- [Assignment]
Go through the data below and copy each line where the word "structures" occurs.

- [Data for analysis]
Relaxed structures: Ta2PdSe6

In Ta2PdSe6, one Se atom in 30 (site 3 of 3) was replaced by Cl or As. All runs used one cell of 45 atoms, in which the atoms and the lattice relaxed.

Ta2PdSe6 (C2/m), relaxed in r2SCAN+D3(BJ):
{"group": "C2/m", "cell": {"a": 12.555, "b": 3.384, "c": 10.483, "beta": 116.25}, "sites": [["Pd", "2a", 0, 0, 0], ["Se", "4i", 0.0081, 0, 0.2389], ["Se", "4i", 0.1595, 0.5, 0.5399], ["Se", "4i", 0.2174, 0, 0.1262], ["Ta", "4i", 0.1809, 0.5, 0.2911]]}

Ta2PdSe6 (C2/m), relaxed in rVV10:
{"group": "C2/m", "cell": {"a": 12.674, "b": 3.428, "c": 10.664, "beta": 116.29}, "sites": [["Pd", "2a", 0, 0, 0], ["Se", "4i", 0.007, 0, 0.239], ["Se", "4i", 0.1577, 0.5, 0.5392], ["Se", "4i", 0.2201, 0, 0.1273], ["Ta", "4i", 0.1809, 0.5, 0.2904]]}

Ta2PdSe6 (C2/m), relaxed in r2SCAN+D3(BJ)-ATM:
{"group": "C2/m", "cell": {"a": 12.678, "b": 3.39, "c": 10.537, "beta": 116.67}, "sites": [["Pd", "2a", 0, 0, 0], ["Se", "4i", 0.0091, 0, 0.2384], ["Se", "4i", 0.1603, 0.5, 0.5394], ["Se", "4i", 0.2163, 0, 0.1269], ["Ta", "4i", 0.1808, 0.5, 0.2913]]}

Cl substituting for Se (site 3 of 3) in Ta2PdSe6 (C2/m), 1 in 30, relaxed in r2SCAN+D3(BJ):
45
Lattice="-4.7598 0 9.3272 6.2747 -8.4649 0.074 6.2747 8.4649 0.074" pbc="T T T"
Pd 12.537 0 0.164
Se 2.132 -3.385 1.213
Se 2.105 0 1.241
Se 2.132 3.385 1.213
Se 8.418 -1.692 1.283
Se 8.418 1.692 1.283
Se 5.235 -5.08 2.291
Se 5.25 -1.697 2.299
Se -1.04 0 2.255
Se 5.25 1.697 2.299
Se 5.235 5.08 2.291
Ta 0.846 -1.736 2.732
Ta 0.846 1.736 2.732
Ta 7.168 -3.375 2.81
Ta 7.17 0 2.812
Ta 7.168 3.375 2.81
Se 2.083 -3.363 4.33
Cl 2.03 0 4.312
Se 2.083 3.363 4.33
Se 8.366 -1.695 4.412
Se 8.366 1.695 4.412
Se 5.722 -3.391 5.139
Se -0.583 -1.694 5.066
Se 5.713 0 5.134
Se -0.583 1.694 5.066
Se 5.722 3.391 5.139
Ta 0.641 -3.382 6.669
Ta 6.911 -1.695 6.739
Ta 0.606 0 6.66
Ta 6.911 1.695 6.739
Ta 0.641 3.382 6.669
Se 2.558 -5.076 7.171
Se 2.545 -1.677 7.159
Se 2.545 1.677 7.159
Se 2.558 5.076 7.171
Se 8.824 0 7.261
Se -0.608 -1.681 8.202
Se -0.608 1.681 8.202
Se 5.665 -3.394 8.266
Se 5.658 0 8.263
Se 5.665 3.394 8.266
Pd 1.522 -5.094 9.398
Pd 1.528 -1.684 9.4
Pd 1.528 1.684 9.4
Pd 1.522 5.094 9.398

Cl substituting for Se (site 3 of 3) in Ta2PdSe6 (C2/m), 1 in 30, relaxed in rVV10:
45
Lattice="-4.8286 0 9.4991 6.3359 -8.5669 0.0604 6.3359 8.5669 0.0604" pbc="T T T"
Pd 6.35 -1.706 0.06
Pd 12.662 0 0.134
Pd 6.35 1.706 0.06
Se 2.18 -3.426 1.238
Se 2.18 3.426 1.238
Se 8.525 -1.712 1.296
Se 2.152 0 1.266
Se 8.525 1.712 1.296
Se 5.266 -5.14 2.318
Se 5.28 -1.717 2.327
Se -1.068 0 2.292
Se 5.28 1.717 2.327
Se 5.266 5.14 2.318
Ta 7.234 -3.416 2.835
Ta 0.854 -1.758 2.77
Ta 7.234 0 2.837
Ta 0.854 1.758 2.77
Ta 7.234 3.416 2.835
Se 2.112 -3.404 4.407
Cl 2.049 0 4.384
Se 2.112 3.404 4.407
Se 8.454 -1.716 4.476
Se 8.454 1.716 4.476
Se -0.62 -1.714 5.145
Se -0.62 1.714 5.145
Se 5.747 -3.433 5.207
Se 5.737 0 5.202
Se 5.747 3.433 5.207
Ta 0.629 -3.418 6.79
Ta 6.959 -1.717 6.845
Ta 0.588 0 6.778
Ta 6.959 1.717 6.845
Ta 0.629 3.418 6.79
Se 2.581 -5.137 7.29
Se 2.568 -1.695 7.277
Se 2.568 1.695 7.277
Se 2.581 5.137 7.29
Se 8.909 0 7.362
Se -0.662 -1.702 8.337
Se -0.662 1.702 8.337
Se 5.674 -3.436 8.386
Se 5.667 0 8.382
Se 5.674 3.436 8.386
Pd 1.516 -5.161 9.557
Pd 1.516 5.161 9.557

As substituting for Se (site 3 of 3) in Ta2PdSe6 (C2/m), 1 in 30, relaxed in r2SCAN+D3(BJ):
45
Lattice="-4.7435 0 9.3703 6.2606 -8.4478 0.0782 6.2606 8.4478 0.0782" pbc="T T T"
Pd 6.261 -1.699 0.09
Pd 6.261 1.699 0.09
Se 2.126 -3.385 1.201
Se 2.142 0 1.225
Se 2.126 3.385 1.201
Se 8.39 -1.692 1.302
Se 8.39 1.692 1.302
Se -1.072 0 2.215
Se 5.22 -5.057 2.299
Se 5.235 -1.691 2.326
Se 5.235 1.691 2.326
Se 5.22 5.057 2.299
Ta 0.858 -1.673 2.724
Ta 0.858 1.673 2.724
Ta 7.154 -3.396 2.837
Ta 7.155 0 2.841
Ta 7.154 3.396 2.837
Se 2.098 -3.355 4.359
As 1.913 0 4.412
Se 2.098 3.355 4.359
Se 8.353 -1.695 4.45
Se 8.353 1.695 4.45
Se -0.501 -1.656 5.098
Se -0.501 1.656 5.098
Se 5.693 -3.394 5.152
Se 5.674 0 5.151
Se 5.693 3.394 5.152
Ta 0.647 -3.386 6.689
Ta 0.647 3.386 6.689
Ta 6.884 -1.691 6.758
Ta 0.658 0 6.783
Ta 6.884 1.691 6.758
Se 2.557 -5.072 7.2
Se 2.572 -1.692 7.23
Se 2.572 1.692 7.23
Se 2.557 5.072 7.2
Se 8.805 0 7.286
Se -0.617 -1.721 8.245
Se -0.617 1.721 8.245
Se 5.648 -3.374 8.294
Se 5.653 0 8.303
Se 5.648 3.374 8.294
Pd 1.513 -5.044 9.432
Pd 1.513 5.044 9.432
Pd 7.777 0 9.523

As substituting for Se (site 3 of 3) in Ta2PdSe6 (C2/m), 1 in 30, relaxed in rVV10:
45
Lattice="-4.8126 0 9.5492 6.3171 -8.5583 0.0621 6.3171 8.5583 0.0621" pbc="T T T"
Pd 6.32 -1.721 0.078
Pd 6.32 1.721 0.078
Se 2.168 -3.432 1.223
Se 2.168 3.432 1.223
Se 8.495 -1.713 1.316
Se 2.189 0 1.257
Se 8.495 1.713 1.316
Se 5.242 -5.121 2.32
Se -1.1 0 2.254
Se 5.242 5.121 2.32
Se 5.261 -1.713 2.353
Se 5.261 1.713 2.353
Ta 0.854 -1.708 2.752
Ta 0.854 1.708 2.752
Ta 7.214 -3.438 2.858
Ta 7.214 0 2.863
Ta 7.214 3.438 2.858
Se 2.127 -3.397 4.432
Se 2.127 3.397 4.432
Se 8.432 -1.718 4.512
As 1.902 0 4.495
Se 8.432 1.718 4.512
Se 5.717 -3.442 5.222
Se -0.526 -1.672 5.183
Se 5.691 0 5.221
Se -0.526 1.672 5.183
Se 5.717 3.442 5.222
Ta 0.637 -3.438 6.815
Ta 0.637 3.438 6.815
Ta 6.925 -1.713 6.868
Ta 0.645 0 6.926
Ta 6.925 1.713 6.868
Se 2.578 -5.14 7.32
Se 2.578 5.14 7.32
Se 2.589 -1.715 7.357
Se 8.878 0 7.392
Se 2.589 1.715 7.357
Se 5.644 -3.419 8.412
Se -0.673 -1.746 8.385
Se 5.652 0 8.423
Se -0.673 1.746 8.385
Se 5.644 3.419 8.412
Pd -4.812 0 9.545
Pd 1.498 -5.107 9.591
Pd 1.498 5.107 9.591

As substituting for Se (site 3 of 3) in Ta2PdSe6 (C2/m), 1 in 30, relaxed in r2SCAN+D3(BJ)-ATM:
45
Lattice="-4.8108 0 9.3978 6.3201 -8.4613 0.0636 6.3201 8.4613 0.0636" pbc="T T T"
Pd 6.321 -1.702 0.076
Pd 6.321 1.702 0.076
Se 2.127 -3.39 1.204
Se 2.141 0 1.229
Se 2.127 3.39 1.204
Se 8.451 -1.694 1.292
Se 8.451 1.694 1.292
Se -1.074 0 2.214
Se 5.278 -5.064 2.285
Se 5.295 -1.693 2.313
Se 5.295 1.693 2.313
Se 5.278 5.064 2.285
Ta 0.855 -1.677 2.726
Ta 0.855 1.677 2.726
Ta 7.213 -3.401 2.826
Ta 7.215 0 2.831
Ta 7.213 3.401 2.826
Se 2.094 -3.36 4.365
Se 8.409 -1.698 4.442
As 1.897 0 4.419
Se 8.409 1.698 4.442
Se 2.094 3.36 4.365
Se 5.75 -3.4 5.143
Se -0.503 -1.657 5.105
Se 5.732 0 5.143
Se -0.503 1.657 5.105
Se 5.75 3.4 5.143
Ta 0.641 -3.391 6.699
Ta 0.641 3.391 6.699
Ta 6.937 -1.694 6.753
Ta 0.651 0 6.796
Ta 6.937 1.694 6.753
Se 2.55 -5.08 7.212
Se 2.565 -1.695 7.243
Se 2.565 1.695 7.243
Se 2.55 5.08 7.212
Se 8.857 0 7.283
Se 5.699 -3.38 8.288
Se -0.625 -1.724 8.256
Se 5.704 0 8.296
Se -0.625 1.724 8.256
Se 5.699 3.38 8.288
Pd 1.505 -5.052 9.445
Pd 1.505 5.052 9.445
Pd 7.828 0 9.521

--

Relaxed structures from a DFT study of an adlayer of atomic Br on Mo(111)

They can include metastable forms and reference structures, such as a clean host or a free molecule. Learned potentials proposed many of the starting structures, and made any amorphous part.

- [Answer for the task]
Relaxed structures: Ta2PdSe6
Relaxed structures from a DFT study of an adlayer of atomic Br on Mo(111)
They can include metastable forms and reference structures, such as a clean host or a free molecule. Learned potentials proposed many of the starting structures, and made any amorphous part.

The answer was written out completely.